Rubicon indexes are not tied to the database of the table being indexed. The Rubicon indexes may be stored anywhere.

Index on Separate PC

Since indexing is resource intensive, it is often useful to perform this task on a separate PC. Rubicon can read the target data from a remote system and create the FTS indexes on the local system. DBISAM can index a table on another system, but the FTS indexes have to be written back to that system.

Indexing Open Table

Rubicon does not require exclusive access to the table when indexing so the table may be open for read access by other users. When adding FTS indexing to an existing DBISAM table, the table must be restructured which requires exclusive access.

Access to Indexed Words

The words indexed by Rubicon are visible in the "words" table created by Rubicon.

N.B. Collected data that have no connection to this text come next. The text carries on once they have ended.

Relaxed structures from a DFT study of In on Rh's site at the coherent twin boundary on (111) in Rh (Fm-3m)

They can include metastable forms and reference structures, such as a clean host or a free molecule. Learned potentials proposed many of the starting structures, and made any amorphous part.

A guest at one site (InRh191), relaxed in r2SCAN:
192
Lattice="8.0634 -4.6554 0 0 9.3109 0 0 0 35.1183" pbc="T T T"
Rh 4.032 -2.328 -0.002
Rh 6.699 -2.293 -0.002
In 0 0 -0.002
Rh 2.728 0 -0.002
Rh 5.376 0 -0.002
Rh 4.032 2.328 -0.002
Rh 6.699 2.293 -0.002
Rh 1.364 2.363 -0.002
Rh 0 4.655 -0.002
Rh 2.688 4.655 -0.002
Rh 5.335 4.655 -0.002
Rh 1.364 6.948 -0.002
Rh 5.382 -3.107 2.194
Rh 1.368 -0.79 2.242
Rh 4.036 -0.78 2.202
Rh 6.721 -0.77 2.202
Rh 2.681 1.548 2.194
Rh 0 1.58 2.242
Rh 5.37 1.55 2.202
Rh 1.342 3.885 2.202
Rh 4.028 3.875 2.202
Rh 6.696 3.866 2.242
Rh 0 6.215 2.194
Rh 2.694 6.206 2.202
Rh 6.719 -3.879 4.405
Rh 2.698 -1.558 4.418
Rh 5.381 -1.552 4.398
Rh 1.345 0.776 4.405
Rh 4.029 0.772 4.398
Rh 6.717 0.781 4.398
Rh 0 3.115 4.418
Rh 2.683 3.103 4.398
Rh 5.365 3.098 4.418
Rh 1.346 5.436 4.398
Rh 4.035 5.427 4.398
Rh 0 7.758 4.405
Rh 4.031 -2.328 6.584
Rh 6.718 -2.328 6.592
Rh 0 0 6.587
Rh 2.688 0.001 6.592
Rh 5.376 0 6.588
Rh 1.345 2.328 6.592
Rh 4.032 2.328 6.584
Rh 6.72 2.327 6.592
Rh 0 4.655 6.584
Rh 2.688 4.655 6.588
Rh 5.375 4.656 6.592
Rh 1.343 6.982 6.592
Rh 5.376 -3.104 8.785
Rh 1.344 -0.776 8.786
Rh 4.032 -0.776 8.787
Rh 6.72 -0.775 8.787
Rh 0 1.552 8.786
Rh 2.687 1.551 8.785
Rh 5.375 1.551 8.787
Rh 1.344 3.88 8.787
Rh 4.031 3.879 8.787
Rh 6.72 3.88 8.786
Rh 0 6.208 8.785
Rh 2.688 6.207 8.787
Rh 4.032 -2.328 10.984
Rh 6.72 -2.327 10.985
Rh 0 0 10.984
Rh 2.688 0 10.985
Rh 5.376 0 10.983
Rh 1.344 2.328 10.985
Rh 4.032 2.328 10.984
Rh 6.719 2.328 10.985
Rh 0 4.656 10.984
Rh 2.688 4.655 10.983
Rh 5.375 4.655 10.985
Rh 1.344 6.983 10.985
Rh 6.719 -3.879 13.169
Rh 2.688 -1.552 13.17
Rh 5.375 -1.552 13.169
Rh 1.344 0.776 13.169
Rh 4.032 0.776 13.169
Rh 6.719 0.776 13.169
Rh 0 3.104 13.17
Rh 2.688 3.104 13.169
Rh 5.376 3.104 13.17
Rh 1.344 5.431 13.169
Rh 4.032 5.431 13.169
Rh 0 7.759 13.169
Rh 5.376 -3.104 15.364
Rh 1.344 -0.776 15.364
Rh 4.032 -0.776 15.364
Rh 6.72 -0.776 15.364
Rh 0 1.552 15.364
Rh 2.688 1.552 15.364
Rh 5.375 1.552 15.364
Rh 1.344 3.88 15.364
Rh 4.032 3.879 15.364
Rh 6.719 3.879 15.364
Rh 0 6.208 15.364
Rh 2.688 6.207 15.364
Rh 4.032 -2.328 17.557
Rh 6.72 -2.328 17.557
Rh 0 0 17.557
Rh 2.688 0 17.557
Rh 5.376 0 17.557
Rh 1.344 2.328 17.557
Rh 4.032 2.328 17.557
Rh 6.72 2.328 17.557
Rh 0 4.655 17.557
Rh 2.688 4.655 17.557
Rh 5.376 4.655 17.557
Rh 1.344 6.983 17.557
Rh 2.688 -1.552 19.75
Rh 0 3.103 19.75
Rh 5.376 3.104 19.75
Rh 6.719 -3.879 19.75
Rh 5.375 -1.552 19.75
Rh 1.344 0.776 19.75
Rh 4.032 0.776 19.75
Rh 6.72 0.776 19.75
Rh 2.688 3.103 19.75
Rh 1.344 5.431 19.75
Rh 4.032 5.432 19.75
Rh 0 7.759 19.75
Rh 5.376 -3.104 21.944
Rh 1.344 -0.776 21.944
Rh 4.032 -0.776 21.944
Rh 6.719 -0.776 21.944
Rh 0 1.552 21.944
Rh 2.688 1.552 21.944
Rh 5.375 1.552 21.944
Rh 1.344 3.88 21.944
Rh 4.032 3.879 21.944
Rh 6.719 3.879 21.944
Rh 0 6.207 21.944
Rh 2.688 6.207 21.944
Rh 4.032 -2.328 24.13
Rh 6.719 -2.328 24.129
Rh 0 0 24.13
Rh 2.688 0 24.129
Rh 5.376 0 24.131
Rh 1.344 2.328 24.129
Rh 4.032 2.328 24.13
Rh 6.72 2.327 24.129
Rh 0 4.655 24.13
Rh 2.688 4.655 24.131
Rh 5.375 4.656 24.129
Rh 1.344 6.983 24.129
Rh 6.72 -3.88 26.327
Rh 2.687 -1.551 26.329
Rh 5.375 -1.551 26.327
Rh 1.344 0.776 26.327
Rh 4.032 0.776 26.327
Rh 6.72 0.775 26.327
Rh 0 3.103 26.329
Rh 2.688 3.104 26.327
Rh 5.376 3.104 26.329
Rh 1.344 5.431 26.327
Rh 4.031 5.432 26.327
Rh 0 7.759 26.327
Rh 4.032 -2.328 28.53
Rh 6.72 -2.327 28.522
Rh 0 0 28.527
Rh 2.688 -0.001 28.522
Rh 5.376 0 28.526
Rh 1.343 2.329 28.522
Rh 4.031 2.328 28.53
Rh 6.718 2.328 28.522
Rh 0 4.656 28.53
Rh 2.688 4.655 28.526
Rh 5.375 4.654 28.522
Rh 1.345 6.983 28.522
Rh 5.365 -3.098 30.696
Rh 1.345 -0.776 30.709
Rh 4.029 -0.772 30.716
Rh 6.717 -0.781 30.716
Rh 0 1.553 30.709
Rh 2.698 1.558 30.696
Rh 5.381 1.552 30.716
Rh 1.346 3.875 30.716
Rh 4.035 3.884 30.716
Rh 6.719 3.879 30.709
Rh 0 6.195 30.696
Rh 2.683 6.208 30.716
Rh 6.696 -3.866 32.872
Rh 5.37 -1.55 32.912
Rh 2.681 -1.548 32.919
Rh 1.368 0.79 32.872
Rh 4.036 0.78 32.912
Rh 6.721 0.77 32.912
Rh 0 3.096 32.919
Rh 2.694 3.105 32.912
Rh 5.382 3.107 32.919
Rh 1.342 5.426 32.912
Rh 4.028 5.436 32.912
Rh 0 7.731 32.872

This table includes the number of occurrences of the word in the table. The ability to view the words provides useful feedback when fine tuning the parsing and definition of words.

Index All Field Types

Rubicon can index all native fields types plus calculated and lookup fields.

Custom Field Handling

With Rubicon you can customize the handling of the text in the field. If the field contains RTF or HTML, the field can be converted to plain text before indexing. If there are certain parts of the text you do not wish to be indexed, you can prevent those parts from being indexed.

Custom Word Handling

Rubicon allows you to completely control which words are indexed. You can customize the parsing routine and inspect each word before it is indexed. For instance, the parsing routine may return '00000xyz' as a word, but by using the Rubicon TrbAccept component (or your own code) this word can be rejected for indexing. 

Partial Indexing

Partial indexing is useful when you are trying to refine your word parsing and definition routines. Instead of indexing the entire table, you can index the first 1000 or so records and inspect the results.

Segmented Indexing

Indexing very large tables (number of records, number of unique words, or both) is very resource intensive and may be impossible unless the task is broken down into a series of smaller tasks. Rubicon addresses this issue by using segmented indexing.  Segmentation allows Rubicon to divide the table being indexed into small pieces virtually (Rubicon never alters the target table) and each piece or segment is indexed individually.

Index 50mb Speed

Time to index a 50mb table of 15,000 newsgroup messages with 326,000 unique words. Rubicon extensively uses in memory caching and index compression to minimize disk access.

Index 50mb Size

Size of the indexes created. Rubicon stores its indexes in the same table type as the table being indexed, in this case a DBISAM table. The combined size of the DBISAM blb, dat, and idx files are 52mb. For DBISAM FTS, the indexes are stored in the idx file. After restructuring the DBISAM table, the idx file size grows by 29mb. 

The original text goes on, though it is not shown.